Our objectives at the General Assembly are clear-cut. In terms of a resolution, we will seek support for two main elements of Dr. Johnson's findings: (1) the continuation for one year of the unobtrusive diplomatic effort already initiated by the PCC (i.e., the Special Representative), and (2) assent to a limited extension of the mandate of the United Nations refugee relief agency (UNRWA) now scheduled to expire on June 30, 1963. We believe this path offers the best hope for progress in an admittedly unpromising situation. We intend to press resolutely for our two proposals. Our general posture will be to examine other proposals from any quarter with an eye to their probable effect on the advancement of the PCC effort. This may entail opposition to Israeli as well as Arab initiatives, but we are anxious to avoid a role that would identify us as the special pleader for the partisan considerations of either side. Only thus can we hope to fortify our position as an objective party seeking constructive action in the interests of the refugees and area stability.

Our proposed positions on the proposals which may be introduced by the Arabs and Israelis, respectively, are as follows:

U.N. Custodian of Former Refugee Properties in Israel: We are opposed to this proposal, which is impractical, has dangerous implications for the future of Israel, and is based upon erroneous legal assumptions. We will vote against the proposal if necessary. We do not believe the complicated legal issues involved can properly be resolved by a body such as the SPC or UNGA. Privately, we regard the ICJ as an appropriate institution to which such legally contentious issues can be referred, and would not oppose such referral if it is urged by others.

Israel-Sponsored Motion for Direct Arab-Israel Negotiations: Since there is not the slightest prospect of the Arabs agreeing to sit down with the Israelis, we think this proposal could offer no practical result in advancing the interests of the refugees or a solution of the problem. (We recognize, however, that its introduction later as a counter to equally unhelpful Arab proposals might serve our interests. This would be the case if, by opposing it as well as Arab proposals, we could enhance our posture as a non-partisan supporter of progress along realistic lines.) For the foregoing reasons, we propose to vote against the Israeli proposal if necessary.

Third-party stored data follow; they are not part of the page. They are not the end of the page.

Calculated properties

Within DFT-r2SCAN, Ca₆Pd₅Zn (Immm, No. 71) is found to have an ε_2^inter(0.5 eV) of 27, an ε_2^inter(0.75 eV) of 40, an ε_2^inter(1 eV) of 56, an ε_2^inter(1.25 eV) of 29, an ε_2^inter(1.5 eV) of 17 and an ε_2^inter(2 eV) of 7.2.

Al₉CaPt (P6₃/mmc, No. 194) was studied in DFT-r2SCAN, where its ε_2^inter(3 eV) equals 20 and its ε_2^inter(5 eV) equals 4.0.

Mo₂VW₄ (P1̄, No. 2) was studied in DFT-r2SCAN, where its ε_2^inter(3 eV) equals 22 and its ε_2^inter(5 eV) equals 23.

AlInY₂ (P4/mmm, No. 123) was studied in DFT-r2SCAN, where its ε_2^inter(3 eV) equals 13 and its ε_2^inter(5 eV) equals 4.8.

{"compound": "AlB3N4", "system": "ultrathin sheet", "method": "DFT-r2SCAN", "VBM depth below vacuum [eV]": 5.81}
{"compound": "CaCl2-type CaBr2", "space_group": "Pnnm", "system": "(001) surface, 6.5 Å film", "method": "DFT-PBEsol", "VBM depth below vacuum [eV]": 6.22}
{"compound": "wurtzite magnesium oxide", "space_group": "P63mc", "system": "(11-20)-oriented surface, 16.5 Å film", "method": "DFT-r2SCAN", "VBM depth below vacuum [eV]": 5.87, "experiment": "MgO (Fm-3m): ionisation energy 6.7 eV (MIES)"}
{"compound": "Cd5S4Se", "space_group": "Imm2", "system": "(100) surface, 8.3 Å film", "method": "DFT-r2SCAN", "VBM depth below vacuum [eV]": 6.21}
{"compound": "GeTe", "system": "sheet", "method": "DFT-PBE", "VBM depth below vacuum [eV]": 4.29}
{"compound": "KNaTe", "space_group": "Pnma", "system": "(001) surface, 18.7 Å film", "method": "DFT-PBE", "VBM depth below vacuum [eV]": 3.56}
{"compound": "Zn2STe", "space_group": "P3m1", "system": "(11-20) surface, 8.1 Å film", "method": "vdW-DF2", "VBM depth below vacuum [eV]": 5.59}
{"compound": "AlGa2In2P5", "space_group": "Imm2", "system": "(010)-oriented surface, 6.0 Å film", "method": "TPSS", "VBM depth below vacuum [eV]": 5.17}
{"compound": "GaIn3N4", "space_group": "R3m", "system": "(11-20)-oriented surface, 8.6 Å film", "method": "DFT-r2SCAN", "VBM depth below vacuum [eV]": 5.35}
{"compound": "Zn2Mg3O5", "space_group": "Immm", "system": "(010)-oriented surface, 6.4 Å film", "method": "DFT (LDA)", "VBM depth below vacuum [eV]": 5.30}
{"compound": "beta-Si3N4", "space_group": "P63/m", "system": "(0001) surface, 5.9 Å film", "method": "DFT (LDA)", "VBM depth below vacuum [eV]": 6.43}
{"compound": "boron arsenide", "space_group": "P63/mmc", "system": "ultrathin sheet, 2 layers", "method": "rVV10", "VBM depth below vacuum [eV]": 5.05}
{"compound": "PbCa2F6", "space_group": "P-3m1", "system": "(10-10) surface, 13.7 Å film", "method": "PBE0@PBE", "VBM depth below vacuum [eV]": 7.98}
{"compound": "t-hafnium oxide", "system": "(100)-oriented surface, 3.6 Å film", "method": "DFT-r2SCAN", "VBM depth below vacuum [eV]": 6.47}
{"compound": "BSbO4", "space_group": "I-4", "system": "(100)-oriented surface, 7.2 Å film", "method": "DFT-r2SCAN", "VBM depth below vacuum [eV]": 6.85}
{"compound": "CuPt-ordered GaAlAs2", "system": "(11-20)-oriented surface, 8.0 Å film", "method": "HSE06@PBE", "VBM depth below vacuum [eV]": 5.52}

PCC Reconstitution: The PCC is now made up of France, Turkey, and the United States, a composition with which the Israelis are satisfied and the Arabs suspicious. While ultimately some benefit might derive from the addition of a few responsible neutrals less open to accusations of pro-Israel bias, efforts at this session to reconstitute the PCC would not be helpful to that body's current initiative, and might raise the specter of application of the Soviet "troika" principle in a Near Eastern context. We have made this clear to all concerned but are prepared to re-examine our position should broad support for the proposal develop. However, we consider it unlikely to be pressed seriously by the Arabs.

Inquiry into Status of Arabs in Israel: Israel representatives have tentatively indicated Israel might welcome a United Nations inquiry into the situation of Israel's Arab population. A greater probability, in our view, is that Israel would counter such an Arab proposal, if made, by demanding a parallel investigation into the status of Jews in the Arab countries. Should this issue arise, we would decide our position in the light of the tactical situation then prevailing.

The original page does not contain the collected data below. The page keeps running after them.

trigonal AlGa2As2Sb(11-20) slab (P3m1, No. 156), thickness t = 10.3 Å by LDA → EA 4.5 eV
MgO(001) slab, thickness t = 8.4 Å by HSE06@PBE → EA 1.3 eV; vs expt.: MgO (rocksalt, Fm-3m): electron affinity 0.85 eV (300 K)
Pb3Sn2SeTe4 (I4mm), (100) surface, 8.9 Å film by HSE06 → EA 3.9 eV
t-HfO2(101) slab, thickness t = 11.7 Å by PBE → EA 2.5 eV; vs expt.: HfO2 (phase not stated): electron affinity 2.7 eV
trigonal AlScYN3(11-20) slab (P3m1, No. 156), thickness t = 4.8 Å by LDA → EA 3.2 eV
rhombohedral Ga2CaSb2(11-20) slab (R-3m, No. 166), thickness t = 8.7 Å by PBE → EA 3.7 eV
orthorhombic AlGa2N3(010) slab (Imm2, No. 44), thickness t = 18.9 Å by PBE → EA 3.7 eV
rhombohedral AsP(11-20) slab (R3m, No. 160), thickness t = 12.7 Å by revTPSS → EA 4.7 eV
Calculated properties

Pt8Zr (I4/mmm)
functional: r²SCAN
elastic modulus c11: 377 GPa
elastic modulus c12: 171 GPa
elastic modulus c13: 215 GPa
elastic modulus c33: 335 GPa
elastic modulus c44: 107 GPa
elastic modulus c66: 62.7 GPa

InAuSe2 (P-1)
functional: r2SCAN+rVV10
elastic modulus c24: -6.4 GPa
elastic modulus c25: -4.5 GPa
elastic modulus c26: 12.9 GPa
elastic modulus c34: 1.3 GPa
elastic modulus c35: 3.5 GPa
elastic modulus c36: 2.9 GPa

Zn3TeSe2 (Cc)
functional: r2SCAN+rVV10
elastic modulus c46: -10.1 GPa

Zn7S2O18H10 (P-1)
functional: r²SCAN
elastic modulus c44: 31.8 GPa
elastic modulus c55: 25.7 GPa
elastic modulus c66: 21.7 GPa
elastic modulus c14: -8.2 GPa
elastic modulus c15: 6.4 GPa
elastic modulus c16: 5.7 GPa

"Palestine Arab Delegation": As in previous years, our position remains that membership of any Palestinian group should be heard by the SPC as individuals only and not officially recognized as "The" delegation representing all Palestine Arabs. This helps preclude an "Algerianization" of the Palestine problem. Should a proposal that the SPC hear "The Palestine Arab Delegation", as such, be pressed to a vote, we would vote negatively./5/

/5/On December 6 in circular telegram 1072, the Department sent additional guidance relating to the U.S. positions described in this memorandum to certain Near Eastern, North African, and European posts. (Department of State, Central Files, 325.84/12-661) See Supplement, the compilation on the Arab-Israeli dispute.

Dean Rusk/6/

/6/Printed from a copy that indicates Rusk signed the original.